■ Description of the task
Please read the piece on Valentine's Day as parents and state who gave the writer the only Valentine's Day card received.

■ Excerpted text
──────
What love means when you’re parents

Last Thursday was Valentine’s Day. While we didn’t make any special plans for that day, I was secretly hoping and wishing that Alexis got me something, anything, just because it’s Valentine’s Day. And it’s been a long time since I received a card or even flowers from him.

As it turned out, the only Valentine’s Day card I received was from Sophie.

And I forgot to add, when I wished him Happy Valentine’s Day in the morning, all I got was a “Yah, Happy Valentine’s day. Can you please go and get ready for work?. Pretty much a shoo fly response which was the first dampener.

I tried to make him feel guilty about it and sent a whatsapp message at mid day only to to be shot back with more, “Next time can you please get ready faster, wake up earlier, yadah yadah…” So I was bummed…. the.whole.day.
──────
■ Source material
Relaxed structures: SrB2O3F2

In SrB2O3F2, every Sr atom was replaced by Ca or Sn. Each began in the structure of SrB2O3F2, and the atoms and the lattice relaxed within its symmetry.

SrB2O3F2 (P31m), relaxed in HSE06 (VASP):
{"group": "P31m", "cell": {"a": 4.468, "c": 4.639}, "sites": [["B", "2b", "1/3", "2/3", 0.4551], ["F", "2b", "1/3", "2/3", 0.784], ["O", "3c", 0, 0.3887, 0.3689], ["Sr", "1a", 0, 0, 0.9685]]}

SrB2O3F2 (P31m), relaxed in PBEsol (VASP):
{"group": "P31m", "cell": {"a": 4.459, "c": 4.567}, "sites": [["B", "2b", "1/3", "2/3", 0.4541], ["F", "2b", "1/3", "2/3", 0.7916], ["O", "3c", 0, 0.3828, 0.3683], ["Sr", "1a", 0, 0, 0.9572]]}

SrB2O3F2 (P31m), relaxed in r2SCAN (VASP):
{"group": "P31m", "cell": {"a": 4.459, "c": 4.58}, "sites": [["B", "2b", "1/3", "2/3", 0.4533], ["F", "2b", "1/3", "2/3", 0.7921], ["O", "3c", 0, 0.3841, 0.3699], ["Sr", "1a", 0, 0, 0.953]]}

SrB2O3F2 (P31m), relaxed in WC (GPAW):
{"group": "P31m", "cell": {"a": 4.449, "c": 4.546}, "sites": [["B", "2b", "1/3", "2/3", 0.4544], ["F", "2b", "1/3", "2/3", 0.7924], ["O", "3c", 0, 0.3819, 0.3682], ["Sr", "1a", 0, 0, 0.955]]}

SrB2O3F2 (P31m), relaxed in LDA (SIESTA):
{"group": "P31m", "cell": {"a": 4.404, "c": 4.434}, "sites": [["B", "2b", "1/3", "2/3", 0.4536], ["F", "2b", "1/3", "2/3", 0.8011], ["O", "3c", 0, 0.3762, 0.3688], ["Sr", "1a", 0, 0, 0.9377]]}

CaB2O3F2 (P31m), relaxed in PBEsol (VASP):
{"group": "P31m", "cell": {"a": 4.397, "c": 4.433}, "sites": [["B", "2b", "1/3", "2/3", 0.4513], ["Ca", "1a", 0, 0, 0.9804], ["F", "2b", "1/3", "2/3", 0.7948], ["O", "3c", 0, 0.374, 0.3602]]}

CaB2O3F2 (P31m), relaxed in r2SCAN (VASP):
{"group": "P31m", "cell": {"a": 4.391, "c": 4.429}, "sites": [["B", "2b", "1/3", "2/3", 0.4505], ["Ca", "1a", 0, 0, 0.9698], ["F", "2b", "1/3", "2/3", 0.7972], ["O", "3c", 0, 0.3738, 0.3627]]}

CaB2O3F2 (P31m), relaxed in WC (GPAW):
{"group": "P31m", "cell": {"a": 4.387, "c": 4.415}, "sites": [["B", "2b", "1/3", "2/3", 0.4517], ["Ca", "1a", 0, 0, 0.9781], ["F", "2b", "1/3", "2/3", 0.7955], ["O", "3c", 0, 0.3732, 0.3603]]}

SnB2O3F2 (P31m), relaxed in HSE06 (VASP):
{"group": "P31m", "cell": {"a": 4.51, "c": 4.892}, "sites": [["B", "2b", "1/3", "2/3", 0.4588], ["F", "2b", "1/3", "2/3", 0.7479], ["O", "3c", 0, 0.396, 0.3568], ["Sn", "1a", 0, 0, 0.0694]]}

SnB2O3F2 (P31m), relaxed in PBEsol (VASP):
{"group": "P31m", "cell": {"a": 4.51, "c": 4.716}, "sites": [["B", "2b", "1/3", "2/3", 0.458], ["F", "2b", "1/3", "2/3", 0.7627], ["O", "3c", 0, 0.3937, 0.3546], ["Sn", "1a", 0, 0, 0.0482]]}

SnB2O3F2 (P31m), relaxed in r2SCAN (VASP):
{"group": "P31m", "cell": {"a": 4.511, "c": 4.732}, "sites": [["B", "2b", "1/3", "2/3", 0.458], ["F", "2b", "1/3", "2/3", 0.7604], ["O", "3c", 0, 0.3934, 0.3551], ["Sn", "1a", 0, 0, 0.0515]]}

SnB2O3F2 (P31m), relaxed in WC (GPAW):
{"group": "P31m", "cell": {"a": 4.5, "c": 4.693}, "sites": [["B", "2b", "1/3", "2/3", 0.4585], ["F", "2b", "1/3", "2/3", 0.7629], ["O", "3c", 0, 0.3929, 0.3541], ["Sn", "1a", 0, 0, 0.0483]]}

SnB2O3F2 (P31m), relaxed in LDA (SIESTA):
{"group": "P31m", "cell": {"a": 4.459, "c": 4.5}, "sites": [["B", "2b", "1/3", "2/3", 0.4574], ["F", "2b", "1/3", "2/3", 0.7801], ["O", "3c", 0, 0.3897, 0.3548], ["Sn", "1a", 0, 0, 0.014]]}

CaB2O3F2 (P31m), held on the lattice of SrB2O3F2, relaxed in HSE06 (VASP):
{"group": "P31m", "cell": {"a": 4.468, "c": 4.64}, "sites": [["B", "2b", "1/3", "2/3", 0.453], ["Ca", "1a", 0, 0, 0.0173], ["F", "2b", "1/3", "2/3", 0.7757], ["O", "3c", 0, 0.3888, 0.3596]]}

CaB2O3F2 (P31m), held on the lattice of SrB2O3F2, relaxed in PBEsol (VASP):
{"group": "P31m", "cell": {"a": 4.459, "c": 4.567}, "sites": [["B", "2b", "1/3", "2/3", 0.4522], ["Ca", "1a", 0, 0, 0.007], ["F", "2b", "1/3", "2/3", 0.7831], ["O", "3c", 0, 0.3832, 0.3586]]}

CaB2O3F2 (P31m), held on the lattice of SrB2O3F2, relaxed in r2SCAN (VASP):
{"group": "P31m", "cell": {"a": 4.459, "c": 4.58}, "sites": [["B", "2b", "1/3", "2/3", 0.4516], ["Ca", "1a", 0, 0, 0.9978], ["F", "2b", "1/3", "2/3", 0.7846], ["O", "3c", 0, 0.3837, 0.3611]]}

CaB2O3F2 (P31m), held on the lattice of SrB2O3F2, relaxed in WC (GPAW):
{"group": "P31m", "cell": {"a": 4.448, "c": 4.547}, "sites": [["B", "2b", "1/3", "2/3", 0.4526], ["Ca", "1a", 0, 0, 0.0045], ["F", "2b", "1/3", "2/3", 0.7839], ["O", "3c", 0, 0.3823, 0.3586]]}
──────
■ Response to this exercise
Sophie